Your assignment:
Repeat only the lines below from the one containing "Relaxed point defects in Ga7AlP8 (F-43m)" through the one containing "Ga -19.091 19.091 10.91", inclusive, exactly as written.

Available records:
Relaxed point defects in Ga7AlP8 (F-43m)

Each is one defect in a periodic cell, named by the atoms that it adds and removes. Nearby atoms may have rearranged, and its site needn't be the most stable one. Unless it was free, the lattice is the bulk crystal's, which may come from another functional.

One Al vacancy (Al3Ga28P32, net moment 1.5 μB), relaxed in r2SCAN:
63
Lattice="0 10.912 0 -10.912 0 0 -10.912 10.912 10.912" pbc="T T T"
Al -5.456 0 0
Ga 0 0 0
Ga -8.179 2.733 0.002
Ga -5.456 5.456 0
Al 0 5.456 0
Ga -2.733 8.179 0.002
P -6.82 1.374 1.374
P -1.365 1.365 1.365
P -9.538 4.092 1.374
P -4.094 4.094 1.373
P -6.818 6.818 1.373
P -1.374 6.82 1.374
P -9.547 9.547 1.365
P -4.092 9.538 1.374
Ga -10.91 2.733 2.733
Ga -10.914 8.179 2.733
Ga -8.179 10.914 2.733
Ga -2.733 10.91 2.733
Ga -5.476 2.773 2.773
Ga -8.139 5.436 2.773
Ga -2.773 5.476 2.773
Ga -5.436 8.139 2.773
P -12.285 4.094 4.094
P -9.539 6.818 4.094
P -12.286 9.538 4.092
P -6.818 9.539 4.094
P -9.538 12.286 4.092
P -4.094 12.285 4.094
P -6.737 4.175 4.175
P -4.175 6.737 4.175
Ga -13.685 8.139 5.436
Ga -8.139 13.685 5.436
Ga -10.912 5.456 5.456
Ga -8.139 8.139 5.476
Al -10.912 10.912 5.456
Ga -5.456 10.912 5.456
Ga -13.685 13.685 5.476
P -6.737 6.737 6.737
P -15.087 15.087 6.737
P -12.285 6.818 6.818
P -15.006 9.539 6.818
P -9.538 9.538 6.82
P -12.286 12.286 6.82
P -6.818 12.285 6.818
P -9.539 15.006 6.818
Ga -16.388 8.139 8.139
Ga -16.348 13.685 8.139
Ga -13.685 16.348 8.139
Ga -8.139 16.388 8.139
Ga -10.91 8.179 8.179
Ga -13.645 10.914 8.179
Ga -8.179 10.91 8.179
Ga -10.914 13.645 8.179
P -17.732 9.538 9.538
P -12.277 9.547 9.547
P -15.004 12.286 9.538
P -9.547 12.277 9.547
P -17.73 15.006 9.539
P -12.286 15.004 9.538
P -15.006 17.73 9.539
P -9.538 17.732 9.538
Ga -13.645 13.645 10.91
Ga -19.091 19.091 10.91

--

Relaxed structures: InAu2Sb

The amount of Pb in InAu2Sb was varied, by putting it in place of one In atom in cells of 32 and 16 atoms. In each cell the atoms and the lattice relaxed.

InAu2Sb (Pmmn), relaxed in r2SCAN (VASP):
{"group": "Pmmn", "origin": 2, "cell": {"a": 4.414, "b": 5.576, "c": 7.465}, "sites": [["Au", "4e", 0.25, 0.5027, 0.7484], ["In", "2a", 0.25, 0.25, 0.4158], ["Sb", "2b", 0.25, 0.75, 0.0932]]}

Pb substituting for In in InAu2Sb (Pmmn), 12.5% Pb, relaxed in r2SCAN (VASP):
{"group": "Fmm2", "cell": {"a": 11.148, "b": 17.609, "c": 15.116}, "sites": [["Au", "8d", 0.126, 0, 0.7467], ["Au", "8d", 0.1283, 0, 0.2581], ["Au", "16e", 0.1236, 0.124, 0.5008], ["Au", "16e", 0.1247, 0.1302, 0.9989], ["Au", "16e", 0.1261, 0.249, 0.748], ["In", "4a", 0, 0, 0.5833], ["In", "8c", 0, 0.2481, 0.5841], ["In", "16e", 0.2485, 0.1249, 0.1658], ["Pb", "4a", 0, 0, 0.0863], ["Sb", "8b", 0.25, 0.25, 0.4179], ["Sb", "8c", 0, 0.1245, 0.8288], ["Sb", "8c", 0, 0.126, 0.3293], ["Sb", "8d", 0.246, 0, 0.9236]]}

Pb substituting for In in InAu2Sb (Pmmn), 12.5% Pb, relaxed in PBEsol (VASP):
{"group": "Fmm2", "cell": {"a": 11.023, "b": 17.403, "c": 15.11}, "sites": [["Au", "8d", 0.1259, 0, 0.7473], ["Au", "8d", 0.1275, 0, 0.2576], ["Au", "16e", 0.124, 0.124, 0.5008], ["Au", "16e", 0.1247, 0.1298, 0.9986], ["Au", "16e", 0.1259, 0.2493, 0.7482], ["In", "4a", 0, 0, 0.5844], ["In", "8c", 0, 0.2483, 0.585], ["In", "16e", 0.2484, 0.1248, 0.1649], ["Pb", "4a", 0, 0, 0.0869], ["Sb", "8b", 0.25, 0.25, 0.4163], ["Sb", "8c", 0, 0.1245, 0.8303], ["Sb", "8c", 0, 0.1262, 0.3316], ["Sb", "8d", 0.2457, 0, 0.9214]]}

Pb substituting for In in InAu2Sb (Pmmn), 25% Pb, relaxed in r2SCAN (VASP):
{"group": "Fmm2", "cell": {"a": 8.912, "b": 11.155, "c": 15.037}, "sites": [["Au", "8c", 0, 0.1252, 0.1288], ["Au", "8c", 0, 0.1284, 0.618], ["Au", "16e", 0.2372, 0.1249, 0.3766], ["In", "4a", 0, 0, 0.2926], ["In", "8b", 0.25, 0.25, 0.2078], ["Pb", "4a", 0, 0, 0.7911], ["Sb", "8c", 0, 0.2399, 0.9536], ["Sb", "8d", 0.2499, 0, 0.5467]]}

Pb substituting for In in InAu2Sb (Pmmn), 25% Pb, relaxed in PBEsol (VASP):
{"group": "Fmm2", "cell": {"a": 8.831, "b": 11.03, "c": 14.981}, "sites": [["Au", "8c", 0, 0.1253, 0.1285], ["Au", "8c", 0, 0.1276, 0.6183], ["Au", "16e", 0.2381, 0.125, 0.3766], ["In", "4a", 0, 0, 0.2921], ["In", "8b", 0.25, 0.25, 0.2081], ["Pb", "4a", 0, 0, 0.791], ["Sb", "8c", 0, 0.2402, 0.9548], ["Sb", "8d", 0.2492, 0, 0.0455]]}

Task response:
Relaxed point defects in Ga7AlP8 (F-43m)

Each is one defect in a periodic cell, named by the atoms that it adds and removes. Nearby atoms may have rearranged, and its site needn't be the most stable one. Unless it was free, the lattice is the bulk crystal's, which may come from another functional.

One Al vacancy (Al3Ga28P32, net moment 1.5 μB), relaxed in r2SCAN:
63
Lattice="0 10.912 0 -10.912 0 0 -10.912 10.912 10.912" pbc="T T T"
Al -5.456 0 0
Ga 0 0 0
Ga -8.179 2.733 0.002
Ga -5.456 5.456 0
Al 0 5.456 0
Ga -2.733 8.179 0.002
P -6.82 1.374 1.374
P -1.365 1.365 1.365
P -9.538 4.092 1.374
P -4.094 4.094 1.373
P -6.818 6.818 1.373
P -1.374 6.82 1.374
P -9.547 9.547 1.365
P -4.092 9.538 1.374
Ga -10.91 2.733 2.733
Ga -10.914 8.179 2.733
Ga -8.179 10.914 2.733
Ga -2.733 10.91 2.733
Ga -5.476 2.773 2.773
Ga -8.139 5.436 2.773
Ga -2.773 5.476 2.773
Ga -5.436 8.139 2.773
P -12.285 4.094 4.094
P -9.539 6.818 4.094
P -12.286 9.538 4.092
P -6.818 9.539 4.094
P -9.538 12.286 4.092
P -4.094 12.285 4.094
P -6.737 4.175 4.175
P -4.175 6.737 4.175
Ga -13.685 8.139 5.436
Ga -8.139 13.685 5.436
Ga -10.912 5.456 5.456
Ga -8.139 8.139 5.476
Al -10.912 10.912 5.456
Ga -5.456 10.912 5.456
Ga -13.685 13.685 5.476
P -6.737 6.737 6.737
P -15.087 15.087 6.737
P -12.285 6.818 6.818
P -15.006 9.539 6.818
P -9.538 9.538 6.82
P -12.286 12.286 6.82
P -6.818 12.285 6.818
P -9.539 15.006 6.818
Ga -16.388 8.139 8.139
Ga -16.348 13.685 8.139
Ga -13.685 16.348 8.139
Ga -8.139 16.388 8.139
Ga -10.91 8.179 8.179
Ga -13.645 10.914 8.179
Ga -8.179 10.91 8.179
Ga -10.914 13.645 8.179
P -17.732 9.538 9.538
P -12.277 9.547 9.547
P -15.004 12.286 9.538
P -9.547 12.277 9.547
P -17.73 15.006 9.539
P -12.286 15.004 9.538
P -15.006 17.73 9.539
P -9.538 17.732 9.538
Ga -13.645 13.645 10.91
Ga -19.091 19.091 10.91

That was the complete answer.